§ Exercise requirements
Answer these questions from the poem about Judas below.
1. Where does the speaker sit and listen to the word?
2. Which vault does the speaker want to get into?
3. Which three actions are attributed to Judas Iscariot?

Saturday, July 26, 2008

Judas Is a riot

I am one of those people.
I sit in Church and I listen to the word, I believe
The ideas behind them and why they were written,
I even sometimes think that the events are true events and not
Just metaphors to express the magnitude of events.
But I am after the sneak.
I am looking under doors and peaking through key holes
Looking for the biblical sneak.
I appreciate the pious and the true hearted good people that
Sprinkle the pages of the bibles.
People who fall to their knees and repent their sins because
Jesus appeared and worked the miracles we know
He was here to work.
Maybe I would have done the same.

Yet…
I cant help but think that human nature has always
Dictated human behavior…
Even in the most extreme of circumstances
Aren’t we still just everyday people?
I want to read the underground gospels.
I want to get into the Vatican vault and see the real
Deal and prove to myself once and for all
That even John the Baptist rolled his eyes at the Lord
On occasion.

The villain we are most in touch with is the horror
That we define in Judas Iscariot.
But is he really the awful sort we make him out to be?
He betrayed the Lord, as was his destiny,
And he took a bribe and in the end
He killed himself.

§ Dataset extract
diamond cubic Si (Fd-3m), interstitial Nb, charge +1, spin 1, about C3v symmetry, nucleus: Si with 4 Si at 2.35 to 2.36 Å, 4.52 Å from the atom with the most spin, mean of 3 alike
functional: r2SCAN on HSE06 geometries
remark: sensitive to the k-mesh; the isotropic part lacks core polarization
²⁹Si Fermi contact term: 4.15 MHz
anisotropic part b of the silicon-29 hyperfine interaction (where A∥ = a + 2b): 0.29 MHz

GGA-PBEsol predicts that a single Rh adatom at a B-type step on Rh(111) with 50% Ti in the edge row, at every other site (remark: the adatom is metastable, as it's lower once it enters or rearranges the surface; the added element's arrangement is assumed) has a closest Ti contact distance at the base of the step of 2.37 angstrom, a Bader atomic charge at the step foot of -0.28 e and an unsigned Hirshfeld atomic spin moment at the foot of the step of 0.00 Bohr magnetons.
rev-vdW-DF2 predicts that a lone Mg adatom on Ti-terminated TiN(111) with nothing else adsorbed has an adatom–Ti bond length (shortest) at the most stable site of 2.85 angstrom, a height above the topmost atom of the clean surface at the most stable adsorption site of 2.28 angstrom and a Hirshfeld spin moment (absolute value) of the adsorbed atom at its global-minimum adsorption site of 0.00 Bohr magnetons.
r²SCAN+rVV10 gives one Ru adatom on Ru(0001) with substitutional Ti at x = 0.25 in the first atomic layer (remark: the added element's arrangement is assumed) a shortest adatom–Ti bond length at the saddle point of the hop with the lowest activation energy of 2.30 angstrom, a transition-state height above the clean surface's topmost atom, for the lowest-barrier hop of 1.73 angstrom, a q$_{Bader}$ at the saddle point of the easiest hop of -0.32 e and an unsigned Hirshfeld spin moment of the adatom in the transition state for the easiest hop of 1.01 Bohr magnetons.
GGA-PBEsol gives a lone N ad-atom on Ti(0001) (remark: the program warned about an electronic state) an adatom–Ti bond length (shortest) at the most stable site of 1.93 angstrom, a height above the topmost atom of the clean surface at the most stable adsorption site of 0.27 angstrom and a Hirshfeld spin moment (absolute value) of the adsorbed atom at its global-minimum adsorption site of 0.00 Bohr magnetons.
GGA-PBEsol predicts that a single Ru adatom on Cu(100) with Ti in a quarter of its top layer (remark: the added element's arrangement is assumed) has a shortest adatom–Ti bond length at the saddle point of the hop with the lowest activation energy of 2.35 angstrom, a transition-state height above the clean surface's topmost atom, for the lowest-barrier hop of 1.34 angstrom, a q$_{Bader}$ at the saddle point of the easiest hop of -0.66 e and an unsigned Hirshfeld spin moment of the adatom in the transition state for the easiest hop of 0.02 Bohr magnetons.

§ Response area
1. In church.
2. The Vatican vault.
3. He betrayed the Lord, took a bribe and killed himself.